== Selected passage ==
Preleasing - Fall 2013

Same-community preleasing for the 2013/2014 lease term is 180 basis points ahead of the prior year in occupancy with 86.6% of beds preleased for the fall. Net rental rates for the 2013/2014 lease term are projected to be 2.0% ahead of the prior lease term.

The Company provides a property-by-property leasing schedule in its quarterly earnings supplement located at http://www.snl.com/irweblinkx/yearlypresentations.aspx?iid=4095382.


University of Kentucky

In December 2011, the Company was selected by the University of Kentucky (“UK”) for the revitalization of UK's entire campus housing portfolio and expansion of such to more than 9,000 beds within five to seven years (the "UK Campus Housing Revitalization Plan"). The UK Campus Housing Revitalization Plan is being funded through EdR's On-Campus Equity Plan - The ONE PlanSM with EdR leasing, managing and operating the communities.

2




Construction of Central Hall I and II is nearing completion and the grand opening of this 601-bed first phase is scheduled for next month. Construction of phase II, which includes four communities with 2,381 beds and a total project cost of $138.0 million, is proceeding as planned for a summer 2014 opening.

== Brief ==
Use the passage on preleasing and University of Kentucky housing to answer these short questions.
(a) What percentage of beds in same communities was preleased for the fall?
(b) In what month and year was the Company selected by the University of Kentucky?
(c) What is the total project cost of phase II?

== Data block ==
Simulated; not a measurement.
{"formula": "CaLaCu2O5", "space_group": "P4/mmm", "property": "relaxed structure and formation energy", "method": {"name": "r²SCAN", "program": "dft", "known_error": "On oxides and halides in our tests, it missed measured formation enthalpies by 0.07 eV per atom and volumes by 1% on average. Its competing phases and elements may have used any of our builds. Put on one zero, their energies agreed within 0.13 meV per atom in nine of ten, but about one magnetic run in fifty ended in another state."}, "notes": ["A learned potential took the relaxation's first steps, and DFT finished it. No distortion of lower symmetry was looked for, except any that an order of spins or orbitals brings, so the crystal may be unstable against one.", "The hull is built from a list of measured and predicted phases of these elements, in the same method. Most of those were relaxed by a learned potential and then loosely by DFT, which in a few left the potential's cell as it was.", "In our tests the cohesive energies of 22 transition metals missed by 0.4 eV per atom on average, and a compound carries its elements' errors in proportion.", "The states at the Fermi level are averaged over about 0.1 eV.", "A label such as O1 counts that element's sites, in the structure's order.", "The formation energy is relative to fcc Ca, double hcp La, fcc Cu and O₂ molecules.", "Our list of phases has no other structure of this formula, so none was compared.", "Without a U, r²SCAN can turn an insulating oxide or halide with moments into a metal.", "r²SCAN can give a metal moments that are too large, or that the real one lacks, and can choose the wrong order."], "structure": {"cell": {"a": 3.827, "c": 7.058}, "sites": [["Ca", "1a", 0, 0, 0], ["La", "1b", 0, 0, 0.5], ["Cu", "2h", 0.5, 0.5, 0.2205], ["O", "1d", 0.5, 0.5, 0.5], ["O", "4i", 0, 0.5, 0.2196]], "relaxed_in": "r²SCAN", "before_relaxation": {"source": "a calculated one from the Alexandria database", "space_group": "P4/mmm", "cell": {"a": 3.854, "c": 7.103}, "sites": [["Ca", "1a", 0, 0, 0], ["La", "1b", 0, 0, 0.5], ["Cu", "2h", 0.5, 0.5, 0.2174], ["O", "1d", 0.5, 0.5, 0.5], ["O", "4i", 0, 0.5, 0.2212]]}}, "values": {"formation_energy_eV_per_atom": -2.099, "energy_above_hull_meV_per_atom": 57, "cohesive_energy_eV_per_atom": 5.21, "band_gap_eV": 0.0, "states_at_fermi_level_per_eV_per_atom": 0.07, "unenhanced_sommerfeld_coefficient_mJ_per_K2_per_mol_of_atoms": 0.16, "density_g_per_cm3": 6.2, "volume_Å3_per_atom": 11.49, "magnetic_order": "antiferromagnetic", "kind_of_order_is_decided_in_this_method": true, "net_moment_μB_per_formula_unit": 0.0, "dimensions_of_bonding": 3, "is_polar": false, "nearest_neighbours_Å": {"Cu–O": 1.91, "Ca–O": 2.46, "La–O": 2.71}, "neighbours": {"Ca": "8 O at 2.46 Å [CaO₈ cube]", "La": "12 O (4 at 2.71 and 8 at 2.75 Å) [LaO₁₂ cuboctahedron]", "Cu": "5 O (4 at 1.91 and 1 at 1.97 Å) [CuO₅ square pyramid]", "O1": "2 Cu at 1.97 Å (180° apart) and 4 La at 2.71 Å", "O2": "2 Cu at 1.91 Å (180° apart), 2 Ca at 2.46 Å and 2 La at 2.75 Å"}, "shortest_distances_of_other_pairs_Å": {"Cu–Cu": 3.11, "Ca–Cu": 3.12, "La–Cu": 3.35, "Ca–La": 3.53, "Ca–Ca": 3.83, "La–La": 3.83}, "lowest_mixture_of_other_formulas": [{"formula": "LaCu2O4", "space_group": "C2/c", "share_of_atoms": 0.389, "formation_energy_eV_per_atom": -1.852, "structure_is_from": "the Materials Project"}, {"formula": "Ca2CuO3", "space_group": "Immm", "share_of_atoms": 0.333, "formation_energy_eV_per_atom": -2.418, "structure_is_from": "the Materials Project"}, {"formula": "LaCuO3", "space_group": "R-3c", "share_of_atoms": 0.278, "formation_energy_eV_per_atom": -2.266, "structure_is_from": "the Materials Project"}], "energy_above_that_mixture_meV_per_atom": 57}, "notes_on_the_results": {"notes": ["Through its 8 O, Ca shares faces with 2 La, edges with 4 Ca and 8 Cu, and corners with 8 La. Through its 12 O, La shares faces with 2 Ca, 4 La and 8 Cu, and corners with 8 Ca and 4 La. Through its 5 O, Cu shares faces with 4 La, edges with 4 Ca, and corners with 5 Cu (Cu–O–Cu 180°).", "It has no gap, as the valence and conduction bands overlap, by at least 0.28 eV."]}, "run_times": {"relaxation_and_ground_state": ["The learned potential PET-MAD, first guess at the structure, which DFT may not use (9 atoms): 15 s on 4 vCPUs (AMD EPYC).", "r²SCAN single point, 15 runs: from 6 s (9 atoms, 294 k-points, light settings) to 39 s (9 atoms, 810 k-points, spin-polarised) on 4 vCPUs, summing to 3.9 min.", "r²SCAN single point, 5 runs (18 atoms, spin-polarised): from 6 s (144 k-points, light settings) to 12 s (512 k-points) on 16 vCPUs (AMD EPYC), summing to 44 s.", "r²SCAN relaxation, 5 runs: from 9 s (9 atoms, 810 k-points, 5 steps) to 18 s (9 atoms, 384 k-points, spin-polarised, 6 steps) on 16 vCPUs, summing to 66 s.", "r²SCAN single point with band energies, 3 runs (18 atoms, 512 k-points, spin-polarised): from 19 s (bands at 10 k-points) to 70 s (bands at 348 k-points) on 16 vCPUs (AMD EPYC), summing to 2.0 min.", "Together these used 78 vCPU-minutes."]}}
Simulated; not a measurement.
{"formula": "GdCoC2", "space_group": "Amm2", "property": "electric field gradients and quadrupole couplings", "method": {"name": "r²SCAN", "program": "dft", "known_error": "In our tests on 74 crystals, none a known magnet or with a U, 83 quadrupole couplings lay typically 10% from the measured ones, but small ones can be far off, and in four salts with nearly degenerate d orbitals Fe's Mössbauer splittings were mostly 1.6 to 3 times too large."}, "notes": ["The gradients are for atoms at rest. Vzz is the tensor's principal value of largest size. A coupling is the size of eQVzz/h, for the isotope's tabulated quadrupole moment Q (Stone, IAEA, INDC(NDS)-0833, 2021).", "Spin–orbit coupling is left out, which can move the gradients at and beside Gd. In our tests it moved some heavy elements' by next to nothing, and Bi's in Bi₂Se₃ by over half.", "The gradient at Gd is less sure than the known error says: in our tests on three metals, Gd's was 0.4 to 1.6 times the measured one.", "The gradients are those of the magnetic state, whose order, uneven filling of the orbitals or slight distortion can give a site a gradient or an asymmetry that the structure's symmetry forbids. Where it makes a site's atoms differ, the largest is given. An NQR line leaves out the hyperfine field of that order, which would split it.", "The remaining notes are on the crystal's structure and ground state.", "The crystal lies 14 meV per atom above another structure of this formula, one built by analogy with a form of SmCoC₂, in space group Cc.", "A real form can lie above another if it is made at high pressure or temperature. DFT can also misrank two forms, as r²SCAN puts rutile above anatase, and hcp Co above bcc.", "r²SCAN puts the magnetic metals Cr, Fe and Co too low in energy beside many of their compounds, so one that has been made can seem unstable, most of all where that element is among its competing phases.", "r²SCAN can choose the wrong magnetic order in a metal."], "caution": "Some of these results are doubtful; see the notes after them.", "values": {"sites": {"Gd": {"Vzz_1e21_V_per_m2": -6.26, "asymmetry": 0.6, "isotope": "155Gd", "quadrupole_coupling_size_MHz": 192, "highest_NQR_line_MHz": 102}, "Co": {"Vzz_1e21_V_per_m2": 9.16, "asymmetry": 0.24, "Vzz_axis": "along a", "isotope": "59Co", "quadrupole_coupling_size_MHz": 93.0, "highest_NQR_line_MHz": 19.8}, "C": {"Vzz_1e21_V_per_m2": -2.86, "asymmetry": 0.96}}}, "structure": {"cell": {"a": 3.645, "b": 4.481, "c": 5.994}, "sites": [["Gd", "2a", 0, 0, 0], ["Co", "2b", 0.5, 0, 0.3851], ["C", "4e", 0.5, 0.1534, 0.6924]], "relaxed_in": "r²SCAN", "starting_structure": "a calculated one from the Materials Project"}, "ground_state": {"method": "r²SCAN", "program": "dft", "energy_above_hull_meV_per_atom": 14, "magnetic_order": "ferromagnetic", "kind_of_order_is_decided_in_this_method": false}, "notes_on_the_results": {"notes": ["By Löwdin's projections, Co's d orbitals hold 7.82 electrons, and dxy + dx²−y² − (dxz + dyz)/2 − dz² is −0.26, with z along the axis of Vzz. These counts move charge from anions to cations, so they compare only between sites with like neighbours, and to about 0.03 electron. A positive imbalance makes Vzz more positive, but uneven p orbitals, which aren't counted, often outweigh it.", "At Gd and C, a coarser mesh of k-points may change the gradient by up to a quarter, or by 0.04 × 10²¹ V/m² where it is small.", "Where the asymmetry is near 1, Vzz's sign and axis say little.", "The remaining notes are on the crystal's structure and ground state.", "The magnetic order is undecided, since the lowest states are too close to rank with confidence."]}, "run_times": {"this_property": ["r²SCAN single point with electric field gradients, 2 runs (4 atoms, spin-polarised): 89 s (7,776 k-points) and 3.3 min (20,000 k-points) on 16 vCPUs (AMD EPYC).", "r²SCAN single point (4 atoms, 4,320 k-points, spin-polarised): 70 s on 16 vCPUs (AMD EPYC).", "Together these used 96 vCPU-minutes."]}}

== Exercise solution ==
(a) 86.6%
(b) December 2011
(c) $138.0 million